John Greenleaf Whittier School. (Jay Saulnier file photograph for WHAV News.)

Everyone agrees the John Greenleaf Whittier School is bursting at the seams, but it is not clear what should be done about it.

A group of concerned parents, along with School Principal Matthew Condon and Assistant Principal Kathy Koch, asked the Haverhill School Committee last Thursday for approval to buy 12 modular classrooms to help ease overcrowded conditions. Ken Morse, one of the parents making that request, began by presenting an overview of the school.

“So, we have a very diverse community at JG. There’s 487 students. Seventy-two percent of the body identify as high-needs. So, we finally have the staff to meet all those needs, thanks to all the recent additions. Now, we have another problem. That’s square footage. Literally, Mrs. Koch is working miracles. She’s got every square inch of that building scheduled every minute of every day,” he said.

Morse said there are students using the gymnasium and the library for classrooms. He said space for staff is an issue as well. He also pointed out the problem will only get worse next year as class sizes are predicted to grow to nearly 30 students.

The assistant principal gave some examples of the problems they are already facing at the school. “We’ve been given so many great resources in terms of our numbers of interventionists and coaches and we don’t have a good place to put them. They basically have to put up their own classrooms because they go into the gym, they have to bring in their own supplies. In addition, it is very, very loud. It’s really the space driving how we run our schedule rather than the learning needs,” she said.
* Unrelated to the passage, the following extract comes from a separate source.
Within DFT (r2SCAN), BaAg2SiSe4 (I222, orthorhombic) is found to have an ε∞ (r2SCAN) of 6.61. Within DFT (r2SCAN), cubic barium dichloride is found to have an ε∞ (r2SCAN) of 2.80. Within DFT (r2SCAN), ordered CuGaSe1.5S0.5 (C2, monoclinic) is found to have an ε∞ (r2SCAN) of 8.76. Within DFT (r2SCAN), Cs2NaAsI6 (Fm-3m) is found to have an ε∞ (r2SCAN) of 4.54.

Committee member Toni Sapienza-Donais agreed the problem is real, saying when she was the principal of that school several years ago, the problem was bad but “it is 10 times worse today.”

Fellow Committee member Gail M. Sullivan acknowledged the overcrowded conditions, but expressed reservations about the use of modular classrooms citing safety concerns.

“We want to be sure we’re talking about our kids being safe. That’s the first thing that occurs to me. It’s very hard to ensure that a portable classroom that’s outside of all the safeguards that we’ve established can be safe,” she said.

Additionally, the cost of each unit would be at least $150,000—an amount that would require approval from the mayor and the City Council. As such, the Committee voted unanimously to send the request to a Joint Facilities Committee comprised of School Committee members and city councilors to investigate the best way to move forward.